TASK PROMPT:
According to the text about Jackson and the defensive line, how many combined years of experience in the league do Andrew Billings, Damion Square and Sheldon Day have?

DOCUMENT EXCERPT:
Despite his experience, Jackson is still going through the offseason as if nothing is guaranteed. Andrew Billings, Damion Square and Sheldon Day have a combined 18 years of experience in the league (Square leads the pack with nine years) while Tommy Togiai, a 2021 fourth-round pick, and Jordan Elliott, a 2020 third-round pick, are young players who will be given time to develop. Malik McDowell, a 2017 second-round pick, will also have an opportunity to crack the roster.
Jackson is in a position to be a leader for all of them, but he also knows he has to work to earn his spot on the Week 1 roster, too.
"They got some people in that D-Line room that can really compete," he said. "There's a lot of good guys that can pass rush and stop the run, so it'll be good to come out here and compete. It's nice to kind of come back in OTAs and be able to see who your competition is and be able to give them that eye test because the players, we're all doing the same thing thinking, 'What can he do? And what can he do?' And that makes you think, 'What do I need to do better?'"

EXERCISE DATA:
- BiSbAs2O8 (Pm, No. 6), under uniaxial strain of +3% in the [001] direction: HSE06@PBE computed electronic band gap 4.34 eV
- BaCaHf2O6 (P4/mmm, No. 123): PBE0@PBE computed electronic band gap 6.11 eV
- H3AlO3 (P212121, No. 19): PBE+D3(BJ) computed electronic band gap 5.89 eV
- PtTe2, 2D slab: HSE06 computed electronic band gap 1.13 eV
- VCr3B3C (Amm2), +1.6% biaxial strain in the (001) plane, other dimensions held: PW91 computed electronic band gap 0.00 eV
- ZnSiN2 (P3m1, No. 156): PBE0 computed electronic band gap 2.93 eV
- Cd4Zn3S7 (Imm2): TPSS computed electronic band gap 1.44 eV
- MgTe (F-43m, No. 216), at 3 GPa: GW (G0W0@PBE) computed electronic band gap 3.93 eV [measured: MgTe (F-43m) at ambient pressure: band gap = 3.6 eV]
- Ba3MgNb2O9 (P-3m1, No. 164), at 10 GPa: PBEsol computed electronic band gap 2.89 eV
- Ga4NAs3 (I-42m, No. 121): RPBE (remark: doubtful: so small a gap may close between the k-points) computed electronic band gap 0.05 eV
- RbGaCuN2 (P-4m2, No. 115): r2SCAN computed electronic band gap 0.00 eV
- Li12Sc4SO11 (Amm2, No. 38), with the lattice vectors of Li12Mn4SO11: r²SCAN+rVV10 computed electronic band gap 0.39 eV
- lead-tin yellow type I (Pb2SnO4) (P42/mbc, No. 135), +2.4% (100) biaxial strain, out-of-plane dimension fixed: PBEsol0 computed electronic band gap 3.71 eV
- ordered Cd0.5Mg0.5Te (P3m1, No. 156), -1.6% (0001) biaxial strain: PBEsol computed electronic band gap 1.31 eV
- In3Cu5O4 (C2/m), at 20 GPa: PBE computed electronic band gap 0.00 eV
- cubic BaTiO3 (Pm-3m), +0.75% biaxial strain in the (110) plane: HSE06 computed electronic band gap 2.97 eV [measured: unstrained BaTiO3 (Pm-3m): band gap = 3.41 eV (thermal gap from high-temperature equilibrium conductivity (above 600 C), conductivity minimum vs PO2)]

ANSWER BELOW:
18 years